The Neverending Story

Title: “Reading Mastery – Level 2 Storybook 1”

Authors: Siegfried Engelmann and Elaine C. Bruner

Rank: 63,614

Blurb: “The book is part of the 31 volume Reading Mastery series published by the SRA Macmillan early-childhood education division of McGraw-Hill. It uses the Direct Instruction (DI) teaching method, which was originally developed by Engelmann and Wesley C. Becker.”

Review: “This is the stuff that makes great men so great. Should be required reading for leaders of men. Presidential material. I found it so rich and powerful that I had to take seven minutes to reflect and decide what to do next.”

Customers Also Bought: “The Great Derangement: A Terrifying True Story of War, Politics, and Religion”, by Matt Taibbi

Footnote: It’s the only 9/11 book you’ll ever need.

Reading Mastery [Fuck Amazon]
19 Comments

After seven minutes “for reflection,” what’s your bet on what the review author did next? Yes, I thought so.

@ManchuCandidate: It’s a story in this book, I think.

“The Pet Goat” (often erroneously called “My Pet Goat”) is a children’s story from the book Reading Mastery II: Storybook 1 by Siegfried Engelmann and Elaine C. Bruner. The book is part of the 31 volume Reading Mastery series published by the SRA Macmillan early-childhood education division of McGraw-Hill. It uses the Direct Instruction (DI) teaching method, which was originally developed by Engelmann and Wesley C. Becker. The story gained notoriety in 2001 after U.S. President George W. Bush continued reading the book with an elementary school class for seven minutes after being informed of the September 11 attacks.

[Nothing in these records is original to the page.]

Relaxed structures: Y4O

In Y4O, one Y atom in 32 (12-fold site) was replaced by Lu or Hf. All runs used one cell of 40 atoms, in which the atoms and the lattice relaxed.

Y4O (Pm-3m), relaxed in r2SCAN+SOC:
{"group": "Pm-3m", "cell": {"a": 4.965}, "sites": [["O", "1b", 0.5, 0.5, 0.5], ["Y", "1a", 0, 0, 0], ["Y", "3c", 0, 0.5, 0.5]]}

Y4O (Pm-3m), relaxed in HSE06:
{"group": "Pm-3m", "cell": {"a": 4.969}, "sites": [["O", "1b", 0.5, 0.5, 0.5], ["Y", "1a", 0, 0, 0], ["Y", "3c", 0, 0.5, 0.5]]}

Lu substituting for Y (12-fold site) in Y4O (Pm-3m), 1 in 32, relaxed in r2SCAN:
{"group": "Pm-3m", "cell": {"a": 9.923}, "sites": [["Lu", "1a", 0, 0, 0], ["O", "8g", 0.2494, 0.2494, 0.2494], ["Y", "1b", 0.5, 0.5, 0.5], ["Y", "3c", 0, 0.5, 0.5], ["Y", "3d", 0, 0, 0.5], ["Y", "12i", 0, 0.249, 0.249], ["Y", "12j", 0.2497, 0.2497, 0.5]]}

Lu substituting for Y (12-fold site) in Y4O (Pm-3m), 1 in 32, relaxed in PBEsol:
{"group": "Pm-3m", "cell": {"a": 9.758}, "sites": [["Lu", "1a", 0, 0, 0], ["O", "8g", 0.2497, 0.2497, 0.2497], ["Y", "1b", 0.5, 0.5, 0.5], ["Y", "3c", 0, 0.5, 0.5], ["Y", "3d", 0, 0, 0.5], ["Y", "12i", 0, 0.2491, 0.2491], ["Y", "12j", 0.2497, 0.2497, 0.5]]}

Lu substituting for Y (12-fold site) in Y4O (Pm-3m), 1 in 32, relaxed in HSE06:
{"group": "Pm-3m", "cell": {"a": 9.932}, "sites": [["Lu", "1a", 0, 0, 0], ["O", "8g", 0.2492, 0.2492, 0.2492], ["Y", "1b", 0.5, 0.5, 0.5], ["Y", "3c", 0, 0.5, 0.5], ["Y", "3d", 0, 0, 0.5], ["Y", "12i", 0, 0.2493, 0.2493], ["Y", "12j", 0.2498, 0.2498, 0.5]]}

Hf substituting for Y (12-fold site) in Y4O (Pm-3m), 1 in 32, relaxed in r2SCAN:
{"group": "Pm-3m", "cell": {"a": 9.899}, "sites": [["Hf", "1a", 0, 0, 0], ["O", "8g", 0.249, 0.249, 0.249], ["Y", "1b", 0.5, 0.5, 0.5], ["Y", "3c", 0, 0.5, 0.5], ["Y", "3d", 0, 0, 0.5], ["Y", "12i", 0, 0.2451, 0.2451], ["Y", "12j", 0.2485, 0.2485, 0.5]]}

Hf substituting for Y (12-fold site) in Y4O (Pm-3m), 1 in 32, relaxed in PBEsol:
{"group": "Pm-3m", "cell": {"a": 9.735}, "sites": [["Hf", "1a", 0, 0, 0], ["O", "8g", 0.2493, 0.2493, 0.2493], ["Y", "1b", 0.5, 0.5, 0.5], ["Y", "3c", 0, 0.5, 0.5], ["Y", "3d", 0, 0, 0.5], ["Y", "12i", 0, 0.2457, 0.2457], ["Y", "12j", 0.2489, 0.2489, 0.5]]}

Hf substituting for Y (12-fold site) in Y4O (Pm-3m), 1 in 32, relaxed in r2SCAN+SOC:
{"group": "Pm-3m", "cell": {"a": 9.895}, "sites": [["Hf", "1a", 0, 0, 0], ["O", "8g", 0.2489, 0.2489, 0.2489], ["Y", "1b", 0.5, 0.5, 0.5], ["Y", "3c", 0, 0.5, 0.5], ["Y", "3d", 0, 0, 0.5], ["Y", "12i", 0, 0.245, 0.245], ["Y", "12j", 0.2485, 0.2485, 0.5]]}

Hf substituting for Y (12-fold site) in Y4O (Pm-3m), 1 in 32, relaxed in HSE06:
{"group": "Pm-3m", "cell": {"a": 9.907}, "sites": [["Hf", "1a", 0, 0, 0], ["O", "8g", 0.2491, 0.2491, 0.2491], ["Y", "1b", 0.5, 0.5, 0.5], ["Y", "3c", 0, 0.5, 0.5], ["Y", "3d", 0, 0, 0.5], ["Y", "12i", 0, 0.2449, 0.2449], ["Y", "12j", 0.2484, 0.2484, 0.5]]}

Relaxed structures: ZnHgSTe

One point defect at a time was put into ZnHgSTe: Te vacancy; Hg vacancy. The perfect cell has 36 atoms. Its lattice was held, and the atoms relaxed.

ZnHgSTe (P3m1), relaxed in r2SCAN (VASP):
{"group": "P3m1", "cell": {"a": 4.258, "c": 6.946}, "sites": [["Hg", "1a", 0, 0, 0.5143], ["S", "1b", "1/3", "2/3", 0.6432], ["Te", "1a", 0, 0, 0.1115], ["Zn", "1b", "1/3", "2/3", 0.977]]}

A neutral Te vacancy in ZnHgSTe (P3m1), 36-atom cell, relaxed in r2SCAN (VASP):
{"group": "R3m", "cell": {"a": 12.773, "c": 20.838}, "sites": [["Hg", "3a", 0, 0, 0.2938], ["Hg", "3a", 0, 0, 0.4897], ["Hg", "3a", 0, 0, 0.8266], ["Hg", "18c", 0.0042, 0.3242, 0.1525], ["S", "9b", 0.1033, 0.2067, 0.1186], ["S", "9b", 0.1089, 0.5544, 0.1168], ["S", "9b", 0.1107, 0.2215, 0.7811], ["Te", "3a", 0, 0, 0.6242], ["Te", "3a", 0, 0, 0.96], ["Te", "18c", 0.0019, 0.3308, 0.9566], ["Zn", "9b", 0.0774, 0.5387, 0.0096], ["Zn", "9b", 0.1102, 0.5551, 0.3367], ["Zn", "9b", 0.1104, 0.2207, 0.0095]]}

A neutral Te vacancy in ZnHgSTe (P3m1), 36-atom cell, relaxed in PBE (VASP):
{"group": "R3m", "cell": {"a": 12.925, "c": 21.047}, "sites": [["Hg", "3a", 0, 0, 0.2923], ["Hg", "3a", 0, 0, 0.4895], ["Hg", "3a", 0, 0, 0.827], ["Hg", "18c", 0.0045, 0.3251, 0.1524], ["S", "9b", 0.1046, 0.2092, 0.1183], ["S", "9b", 0.1089, 0.5545, 0.1167], ["S", "9b", 0.1108, 0.2217, 0.7818], ["Te", "3a", 0, 0, 0.6244], ["Te", "3a", 0, 0, 0.9607], ["Te", "18c", 0.0011, 0.3303, 0.9565], ["Zn", "9b", 0.0758, 0.5379, 0.0096], ["Zn", "9b", 0.1106, 0.5553, 0.3373], ["Zn", "9b", 0.111, 0.2219, 0.0091]]}

A neutral Hg vacancy in ZnHgSTe (P3m1), 36-atom cell, relaxed in r2SCAN (VASP):
{"group": "R3m", "cell": {"a": 12.773, "c": 20.838}, "sites": [["Hg", "3a", 0, 0, 0.4933], ["Hg", "3a", 0, 0, 0.83], ["Hg", "18c", 0.0048, 0.3447, 0.8253], ["S", "9b", 0.1067, 0.2135, 0.1199], ["S", "9b", 0.1107, 0.5554, 0.1199], ["S", "9b", 0.1108, 0.5554, 0.4542], ["Te", "3a", 0, 0, 0.284], ["Te", "3a", 0, 0, 0.6297], ["Te", "3a", 0, 0, 0.9642], ["Te", "18c", 0.0006, 0.3348, 0.962], ["Zn", "9b", 0.1047, 0.2094, 0.3428], ["Zn", "9b", 0.107, 0.5535, 0.6778], ["Zn", "9b", 0.1107, 0.5553, 0.3438]]}

A neutral Hg vacancy in ZnHgSTe (P3m1), 36-atom cell, relaxed in PBE (VASP):
{"group": "R3m", "cell": {"a": 12.925, "c": 21.047}, "sites": [["Hg", "3a", 0, 0, 0.4928], ["Hg", "3a", 0, 0, 0.8302], ["Hg", "18c", 0.0042, 0.3438, 0.825], ["S", "9b", 0.1078, 0.2156, 0.1201], ["S", "9b", 0.1108, 0.5554, 0.4543], ["S", "9b", 0.111, 0.5555, 0.12], ["Te", "3a", 0, 0, 0.2843], ["Te", "3a", 0, 0, 0.6294], ["Te", "3a", 0, 0, 0.9647], ["Te", "18c", 0.0005, 0.3349, 0.962], ["Zn", "9b", 0.1047, 0.2093, 0.3427], ["Zn", "9b", 0.1063, 0.5531, 0.6781], ["Zn", "9b", 0.1111, 0.5555, 0.3438]]}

Just watched the tail-end of Fareed Zhakaria’s interview with Donald Rumsfeld. Pretty astonishing. The two takeaways on Rumsfeld’s views:

1) The US is not spending enough on defense. We can spend a lot more, as evidenced by the fact that at one point in our history we were devoting 10% of GDP to defense spending.

2) Rumsfeld’s one regret is that post-9/11 we weren’t vocal enough about the treat of radical Islamic extremism.

The first claim is astonishing enough: sure US military spending as a % of GDP is lower than it was at the height of the Korean and Vietnam wars. But to point to those years as sustainable limits is absolutely absurd. Furthermore, while military spending as a % of GDP may have been higher then, in real, adjusted dollars, we are spending much more than we were even at the height of the Vietnam war graph and source. Furthermore, in recent decades, Federal receipts as a % of GDP have run about 18% of GDP source. So a 10% upper limit means spending up to 55% or so of Federal revenues on defense!

The second claim is just a joke. The notion that over the past 10 years the American people haven’t been subjected to a steady enough barrage of hysterical Phillipics warning us of the threat of “radical Islamic extremism” can only be held by: (1) an idiot (2) a liar (3) a full-time resident of Pluto’s moon Charon.

@JNOV: Takes away the fun of discovery if I’m too obvious about it.

@Serolf Divad: Truth is the first casualty of war memorials.

@Serolf Divad:

“a full-time resident of Pluto’s moon Charon.”

Can we send Cheney to join him? I would add Shrub, but I enjoy booing him during Texas Rangers games on TV.

@nojo: True

Can Pluto have a moon if it’s not a planet?

@JNOV: I think Saturn’s moon Titan has a satellite – whether it is properly called a moon I don’t know.

All these years, I thought My/The Pet Goat was a stand-alone classic of first-grade literature, and not part of an anthology. You learn something every day, I guess.

BTW: I’ve never figured out what happened to the goat. Anybody know?

Meanwhile: reading my dead-tree copy of The Nation, I find an ad for their cruise. The idea of going on a cruise is, oddly, appealing. But I’d never go because, if I wanted to be surrounded by old people, I’d go to church.

Still, the connection to The Nation might make it interesting enough. Talking politics on the Lido Deck with some —

No. Wait. “This year, The Nation welcomes members of Code Pink.” That’s members. Plural. I’d take odds on Medea (i.e., SUSAN) Benjamin (who has in fact confirmed) painting her hands and holding them up just as I walk up to the prime rib station.

No cruise. Sorry, Katrina. See you next decade.

How have I changed in the last 10 years? My patience for dirty fucking hippies has been totally exhausted. I mean, consciousness raising and guerilla theater are fine — but could you do something useful, please?

@chicago bureau: My/The

The Recovering Journalist in me wants to use The, but my gut screams My. Print the Legend, as a faux journalist says.

Hey Lefty, I’m going to the Tejas vs UCLA game next Saturday. I’ll take the Bruins if you’ll spot me 100 points.

@Walking Still: Ah.

bangbangshootemup at a bus stop on the way home. Bus driver freaked, and I missed my stop.

@chicago bureau: Did you read A Supposedly Fun Thing…/Shipping Out? Scroll down to Shipping Out, and you’ll see the pdf version that ran in Harper’s.

@chicago bureau: “but could you do something useful, please?”

Perhaps like not shut down a bridge? Fucking Medea/Susan Benjamin and the Code Pinkers were trying to shut down Golden Gate Bridge today by marching in the walkway/bikeway with ginormous peace signs and throwing big pink ribbons and pink shit on the windshields of those of us driving north on the bridge. People! I’ve got a lunch appointment in Sonoma! Outta my fucking way!

@Dodgerblue: I’m not going to be cocky. If ever the Longhorns could choke, it could be at Uklah.